Securities and Exchange Commission (SEC) Division of Investment Management (Division) Director Eileen Rominger spoke at the ICI 2011 Securities Law Developments Conference on SEC improvements in gathering and using data to carry out its responsibilities. Her comments primarily focused on the Division’s progress in using data to regulate the investment management industry, specifically in the context of regulating money market funds and target date retirement funds.
Division’s Use of Data
Rominger described the many ways in which improvements in gathering and using data have benefitted the Division, including with respect to:
- Rulemaking: Given that the SEC incorporates empirical data into its regulatory process, rulemaking continues to benefit from ongoing feedback and understanding of investment adviser cost structures;
- Exemptive Applications: Continuing improvements in the SEC’s analysis of the performance of certain products already in the market helps the Division in its consideration of exemptive applications; and
- Research: Collecting data on how investors actually use offering materials make investment decisions helps the SEC improve disclosure requirements.
Still, she acknowledged that relevant data can be difficult or very costly to obtain and requires adequate resources to effectively analyze. Rominger also noted that the SEC must have the ability to quickly employ the data in an industry that is rapidly changing.
Turning to the SEC’s use of information technology resources, Rominger stated that the SEC is in the planning stages for significant improvements, including investing in staff with relevant experience in data and financial analytics. However, she noted that the Division already benefits from the collection of data on investment advisers through the Investment Adviser Registration Depository system and will also be receiving and compiling data about private funds through the system in the future.
— Money Market Funds
Rominger stated that the regulation of money market funds was a good example of the Division’s continued “focus on improving information collection and utilization.” She explained how the increased information the Division received from money market fund filings each month could be “used to monitor characteristics and trends of holdings, and to identify areas that raise questions.” She noted that this data will also help other regulators with systemic risk monitoring responsibilities, such as the Department of the Treasury and the Federal Reserve. She also stated that this data is increasingly used as a point of reference during examinations.
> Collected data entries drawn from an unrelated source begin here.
Q: What does PBE give for Sn₂N₂S (P6₃/mmc) (remark: doubtful)?
A: The mean distance to the nearest neighbour is 2.288 Å and the mean distance from the Sn site to its 4 nearest neighbours is 2.202 Å.

Q: What does PBE give for willemite-II Si3N4 (I-43d) (+3% biaxial strain in the (001) plane, other dimensions held)?
A: The mean distance to the nearest neighbour is 1.788 Å, the shortest distance from N to its first shell of neighbours is 1.787 Å and the longest distance from N to its first shell of neighbours is 1.795 Å.

Q: What does PBE give for HfSiO₄ (F-43m) (lattice parameters set to TiSiO₄ values)?
A: The mean distance to the nearest neighbour is 1.625 Å and the mean distance from the Hf site to its 4 nearest neighbours is 1.866 Å.

Task: estimate the PBE result for AgCuAl2 (P4/mmm) (on the lattice of NiCuAl2).
Answer: mean distance to the nearest neighbour 2.509 Å and mean distance from the Ag site to its 8 nearest neighbours 2.621 Å

Task: estimate the PBEsol result for an ultrathin sheet of Ti₃S₄Se₂ (lattice parameters set to Zr₃S₄Se₂ values).
Answer: mean distance to the nearest neighbour 2.454 Å, height between the outermost atoms 2.936 Å and mean distance from the Ti site to its 6 nearest neighbours 2.508 Å

Task: estimate the PBEsol result for MoC (P6₃/mmc) (lattice parameters set to MoN values).
Answer: mean distance to the nearest neighbour 2.160 Å and mean distance from the C site to its 6 nearest neighbours 2.160 Å

Task: estimate the PBEsol result for orthorhombic KNbO₃ (sheared by +1.5% between the [100] and [010] axes) (remark: doubtful).
Answer: mean distance to the nearest neighbour 2.077 Å and longest distance from K to its first shell of neighbours 2.960 Å

Task: estimate the PBEsol result for MgGeN₂ (P3m1) ((0001) biaxial strain, ε_∥ = +3%, ε_⊥ = 0).
Answer: mean distance to the nearest neighbour 1.904 Å, shortest distance from Ge to its first shell of neighbours 1.772 Å and longest distance from Ge to its first shell of neighbours 1.772 Å

Task: estimate the PBEsol result for an ultrathin sheet of MoZrS₄.
Answer: mean distance to the nearest neighbour 2.447 Å, height between the outermost atoms 3.094 Å, lattice constant a 3.373 Å, lattice constant b 5.862 Å and mean distance from the Mo site to its 6 nearest neighbours 2.433 Å

Q: What does r2SCAN give for an ultrathin sheet of ZrSSe (lattice parameters set to SnSSe values)?
A: The mean distance to the nearest neighbour is 2.604 Å, the height between the outermost atoms is 3.178 Å and the mean distance from the Zr site to its 6 nearest neighbours is 2.634 Å.

Task: estimate the PBE+D3(BJ) result for CdCl₂ (R-3m) (sheared by +4.5% between the [0001] and [1-100] axes).
Answer: mean distance to the nearest neighbour 2.648 Å, shortest distance from Cd to its first shell of neighbours 2.648 Å and longest distance from Cd to its first shell of neighbours 2.658 Å

Task: estimate the LDA result for Cd₂AsBr (R3m) (lattice parameters set to Hg₂AsBr values).
Answer: mean distance to the nearest neighbour 2.610 Å and mean distance from the Cd site to its first shell of neighbours 2.548 Å

Q: What does PBEsol give for PbGe₃ (C2/m) (lattice parameters set to SnGe₃ values)?
A: The mean distance to the nearest neighbour is 2.492 Å and the mean distance from the Pb site to its 4 nearest neighbours is 2.683 Å.

Q: What does PBEsol give for BaCr₂Sb₂S (P4/mmm) (lattice parameters set to BaTi₂Sb₂S values)?
A: The mean distance to the nearest neighbour is 2.665 Å and the mean distance from the Cr site to its 2 nearest neighbours is 2.341 Å.

Task: estimate the PBE+D3(BJ) result for PtSeS (P-3m1) (lattice parameters set to HfSeS values).
Answer: mean distance to the nearest neighbour 2.465 Å and mean distance from the Pt site to its 6 nearest neighbours 2.465 Å

Q: What does PBE give for a sheet of BN (+1.5% biaxial strain in its plane)?
A: The mean distance to the nearest neighbour is 1.472 Å, the height between the outermost atoms is 0.000 Å, the shortest distance from B to its first shell of neighbours is 1.472 Å and the longest distance from B to its first shell of neighbours is 1.472 Å.

Task: estimate the PBE+D3(BJ) result for ordered W₀.₅Mo₀.₅NF (P-6m2).
Answer: mean distance to the nearest neighbour 2.145 Å, lattice constant a 2.872 Å and mean distance from the F site to its 3 nearest neighbours 2.266 Å

Q: What does PBEsol give for ordered Sn₀.₅Ge₀.₅TiO₄ (Pmmm) (uniaxial ε_[001] = +1.6%, ε_⊥ = 0)?
A: The mean distance to the nearest neighbour is 1.950 Å, the shortest distance from Ge to its first shell of neighbours is 1.921 Å and the longest distance from Ge to its first shell of neighbours is 1.978 Å.

Q: What does r2SCAN give for Pb₂MgSn₂Te₅ (P4mm) (lattice parameters set to Pb₂CdSn₂Te₅ values)?
A: The mean distance to the nearest neighbour is 3.116 Å and the mean distance from the Mg site to its 6 nearest neighbours is 3.123 Å.

Task: estimate the PBE result for Hf₂V (P-3m1) ((0001) biaxial strain, ε_∥ = +2%, ε_⊥ = 0).
Answer: mean distance to the nearest neighbour 2.822 Å, shortest distance from Hf to its first shell of neighbours 2.866 Å and longest distance from Hf to its first shell of neighbours 3.218 Å

Task: estimate the rev-vdW-DF2 result for CdSiSb₂ (R3m) (lattice parameters set to PbSiSb₂ values).
Answer: mean distance to the nearest neighbour 2.775 Å and mean distance from the Cd site to its 3 nearest neighbours 2.961 Å

Task: estimate the PBE result for a sheet of BiSbSeTe2 (+0.8% uniaxial strain in its plane, at right angles to a shortest lattice vector).
Answer: mean distance to the nearest neighbour 3.038 Å, height between the outermost atoms 7.171 Å, shortest distance from Bi to its first shell of neighbours 3.058 Å, longest distance from Bi to its first shell of neighbours 3.121 Å and transverse strain in the plane -0.178 %

Q: What does PBEsol give for K2PdC2 (P-3m1) (on the lattice of Rb2PdC2)?
A: The mean distance to the nearest neighbour is 2.155 Å and the mean distance from the K site to its 12 nearest neighbours is 3.489 Å.

Q: What does PBE give for Cu₃CoN (R3m) (lattice parameters set to Ni₃CoN values)?
A: The mean distance to the nearest neighbour is 1.756 Å and the mean distance from the Cu site to its first shell of neighbours is 1.811 Å.

Task: estimate the PBE result for ordered Sn₀.₅Ge₀.₅ (I-4m2) (uniaxial ε_[110] = +3.6%, ε_⊥ = 0).
Answer: mean distance to the nearest neighbour 2.924 Å, shortest distance from Sn to its first shell of neighbours 2.924 Å and longest distance from Sn to its first shell of neighbours 3.100 Å

Q: What does PBE+D3(BJ) give for Sn₃CdO₄ (Amm2) (lattice parameters set to Sn₃ZnO₄ values)?
A: The mean distance to the nearest neighbour is 2.191 Å and the mean distance from the Cd site to its 4 nearest neighbours is 2.279 Å.

Task: estimate the PBE+D3(BJ) result for VWS₂Se₂ (P3m1) (lattice parameters set to TaWS₂Se₂ values).
Answer: mean distance to the nearest neighbour 2.438 Å and mean distance from the V site to its 6 nearest neighbours 2.434 Å

Q: What does r2SCAN give for TaWAs₂ (Pmm2) ((100) biaxial strain, ε_∥ = -3.6%, ε_⊥ = 0)?
A: The mean distance to the nearest neighbour is 2.509 Å, the shortest distance from W to its first shell of neighbours is 2.501 Å and the longest distance from W to its first shell of neighbours is 2.510 Å.

Q: What does r2SCAN+D3(BJ) give for Bi₈Te₉ (R-3m) ((0001) biaxial strain, ε_∥ = +2%, ε_⊥ = 0)?
A: The mean distance to the nearest neighbour is 3.118 Å, the shortest distance from Te to its first shell of neighbours is 3.082 Å and the longest distance from Te to its first shell of neighbours is 3.295 Å.

Task: estimate the r2SCAN result for ordered InP₀.₅As₀.₅ (Pmn2₁) (sheared by +2.25% between the [010] and [001] axes).
Answer: mean distance to the nearest neighbour 2.579 Å, shortest distance from In to its first shell of neighbours 2.554 Å and longest distance from In to its first shell of neighbours 2.645 Å

Q: What does PBE+D3(BJ) give for Zn2NCl (P3m1) (+3% biaxial strain in the (0001) plane, other dimensions held)?
A: The mean distance to the nearest neighbour is 2.078 Å, the shortest distance from Cl to its first shell of neighbours is 2.470 Å and the longest distance from Cl to its first shell of neighbours is 2.470 Å.

Q: What does PBEsol give for Y6InAlN8 (C2/m) (+1.5% uniaxial strain along [100], other dimensions held)?
A: The mean distance to the nearest neighbour is 2.338 Å, the shortest distance from Al to its first shell of neighbours is 2.209 Å and the longest distance from Al to its first shell of neighbours is 2.269 Å.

— Target Date Retirement Funds
Rominger commented on how investor research is helping the SEC improve disclosures for target date retirement funds, including the types of information that investors believe are most useful when choosing investments in this asset class. She noted that the SEC staff is currently conducting investor testing as part of its rulemaking efforts on target date retirement funds, which to date includes 1000 investor participants. Moreover, last year, the SEC proposed a rule on target date retirement funds to address industry concerns. She stated that the testing data and public comments on the proposed rule will be evaluated to determine if the SEC should adopt rule changes in this area.
— Other Initiatives
Rominger also spoke briefly on other data requesting initiatives, which include a concept release on the use of derivatives by funds, an advance notice of proposed rulemaking regarding a rule that provides certain issuers of asset-backed securities with conditional exclusions from the definition of “investment company”, and a concept release on real estate investment trusts that invest in mortgages.
Rominger concluded by touching on how the SEC is improving in gathering and using data. For example, the Office of Compliance Inspections and Examinations is increasing the use of analytics to prioritize its activities based on quantitative risk assessments; the Division of Enforcement is using an analysis of outlier investment performance to identify potential problem areas; the Division and the Office of Investor Education and Advocacy are engaging in investor testing activities; and the SEC is requesting comments on the development of a plan to retrospectively review significant regulations.